It is always helpful to know the
signs that foaling is imminent. Any good book on horse care will include
this information, or your vet will be more than happy to discuss it with
you. Basically, when you see a hoof emerge from under the mare's tail,
you can be pretty sure foaling is very close. There are other signs, such
as the worst rainstorm in fifty years blowing up at 8 pm, or an unexpected
visit from relatives you haven't seen in twenty years, but the hoof test
is really the only 100% reliable one I've found. The "waxing over"
thing is okay - if your mare's udder is a little waxy, you can assume
she will foal sometime in the next month or so. That should narrow it
down a bit for you, anyway. Your mare's personality is a good indicator
of how easy or difficult the birth will be. If she is a timid, nervous
mare who shys at everything, she will foal quickly and easily with no
problems. If she's a sturdy, no-nonsense honest mare who'll take you through
a mine field and never blink at the explosions, the foal will be born
upside down and sideways.
Please resist the urge to grab the
foal's front legs and yank it out to find out what it is. Also, resist
the impulse to shove it back in and ask the mare to work on it a little
longer. Foals in the process of being born may not look like your mental
picture of a brand-new baby, especially if you've never seen one. Their
ears are wet and folded back against their heads, and they have an expression
on their faces which seems to say "I have absolutely no idea what
is happening to me, but when I get myself together, I'm sure I won't like
it." When the foal is completely out, try to refrain from gathering
it in your arms and running to the house with it to raise it yourself.
It's a major temptation, I know, but pretty soon it's going to realize
how hungry it is and it's going to want a meal. Then what are you going
to do? Better to leave it with its mother, at least for six months or
so. Then it's yours forever.
Friends and family are going to want
to come over to see the new arrival. If you can get them to wait a day
or so, your mare will really appreciate it. Having a baby is strenuous
business, and she needs a little time to get herself together. Besides,
the baby needs some time to get his eyes working. He may not recognize
someone he's already met if he didn't see them well. Waiting a day or
two before allowing visitors also gives you time to clean up the gruesome
remains of the event.
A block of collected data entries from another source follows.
First-principles data

Bi-doped Si$_3$Ge (P-4m2, 0.694% of Si sites substituted, 2.5×10²⁰ cm⁻³), ordered alloy, periodic array of neutral dopants, site beside 2 Si and 2 Ge, at the undoped r2SCAN lattice, site symmetry mm2
functional: r²SCAN
remark: the same calculation in HSE06 missed its lab check; another form is close in energy, and other methods may prefer it
relative change in optical effective mass due to spin-orbit coupling for the undoped host with rigid bands at the same electron density: 0.0 %

4H-silicon carbide, B at an interstitial site, 4H, q = +3, without phonon-carrier scattering, n$_{def}$ = 1×10²⁰ cm⁻³
functional: PBEsol (partly with r²SCAN force constants) + T-matrix and Boltzmann transport
remark: the same calculation in r2SCAN missed its lab check on dopants that give free carriers; the defect's scattering is probably a little low; from a small supercell, whose images affect the defect strongly
in-plane (⊥ c) lattice thermal conductivity at room temperature: 322 W m⁻¹ K⁻¹
phonon thermal conductivity parallel to the c-axis at room temperature: 277 W m⁻¹ K⁻¹

bare Ru(0001), Cl atom (in BCl2; bonded to B, and to Ru of the surface; one of 2 alike) of reacted BCl3 (split into BCl2 (on Ru) and Cl (on Ru)), coverage 0.99 per nm²
functional: r²SCAN ΔSCF on r²SCAN+rVV10 geometries
remark: its lab check passed, but had no case like this; other products may be lower
Cl 2p3/2 binding energy (referenced to the Fermi level, calibrated to one measured line): 199.12 eV

Si(100)-(2×1), with one H on each dimer atom, etch step (*Ge)2(*GeH)SiH + HCl(g) → (*Ge)(*GeH)SiHCl + *GeH (HCl breaking the Si-Ge back bond; Ge in place of three of the site's Si neighbours), 1.18 nm² cell
functional: r²SCAN+rVV10
ΔZPE of adsorption before reaction: 0.03 eV

amorphous In-Ga-Zn oxide (In:Ga:Zn = 4:2:3), O atom (bonded to 1 In, 1 Ga and 2 Zn; 3.59 Å from the defect) at interstitial H (charge -1; as H on metal; nearest metals In at 1.8 Å, In at 2.0 Å, Ga at 2.1 Å, In at 2.6 Å and In at 3.5 Å)
functional: r²SCAN
remark: not checked against measurements; a learned potential made the glass; usually not the lowest form at this charge; without the cell's charged background, about 0.2 eV higher per unit of positive charge; with the core hole its sign may differ
O 1s binding energy shift in the initial-state approximation, relative to the O mean in the pristine film: 0.25 eV
O 1s binding energy shift in the initial-state approximation, relative to the same atom without the defect: -0.01 eV

gas-phase electron-impact dissociative ionization In(O)H + e⁻ → O⁺ + InH + 2e⁻
functional: B2GP-PLYP-D3(BJ)//ωB97X-D3(BJ)
remark: not checked against measurements
thermodynamic threshold energy at 0 K: 17.08 eV

In$_2$O$_3$ in the amorphous phase, In atom (bonded to 5 O at 2.09 to 2.27 Å), defect-free, melt-quenched sample 2
functional: r²SCAN with semicore states
remark: such values missed their lab check, which had only other elements; a learned potential made the glass
C_Q (e²qQ/h) of ¹¹⁵In: 148 MHz

the aqueous equilibrium [Ir(H2O)6]³⁺ + NH3 ⇌ [Ir(NH3)(H2O)5]³⁺ + H2O
functional: ωB97M-V/SMD//B3LYP-D4 with 12 explicit outer waters plus a DLPNO-CCSD(T) correction found without them
remark: the same calculation in ωB97M-V/SMD missed its lab check; the method's mean absolute error on like measurements is 2.3 log units
base-10 logarithm of the binding constant K at 25 °C: 13.2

Empty pizza boxes, cookie and M&M bags and cola
bottles scattered throughout the barn detract from the professional image
you work so hard to maintain.
So your long-awaited baby is on the
ground (or standing up). Congratulations! What are you going to do with
it? Do you remember saying nineteen months ago when you first bred your
mare, "I can always sell the baby and get my stud fee back, at least."?
Okay, so write the ad. What are you waiting for? Write it now, and maybe
you can sell it by weaning time.
Oh, what the heck. You can always
decide about selling it later. In fact, it's such a nice baby! Did you
remember to call the stallion owners and tell them it had been born? No?
Then take a good long look at it so you can describe it exactly. Be sure
and look closely at its perfect head, and shoulder angle. That stallion
sure did cross well with your mare, didn't he? In fact, maybe the stallion
owner would be willing to make you a deal on a repeat breeding! Why not!
After all, you've got your foaling kit container and you survived foaling
once! Go for it!
One word of warning: When Domino's arrives with your pizza, don't take your
eyes off the mare for a minute while paying for it. Many unsuspecting owners
have blithely tripped outside to get their pizza and returned to the barn
five minutes later to find the mare smirking and the foal standing and enjoying
his first meal. Besides being disappointed that you missed the whole thing,
you'll forget about your pizza and the dogs will get it. Then you'll have
to call Domino's again and wait another thirty minutes!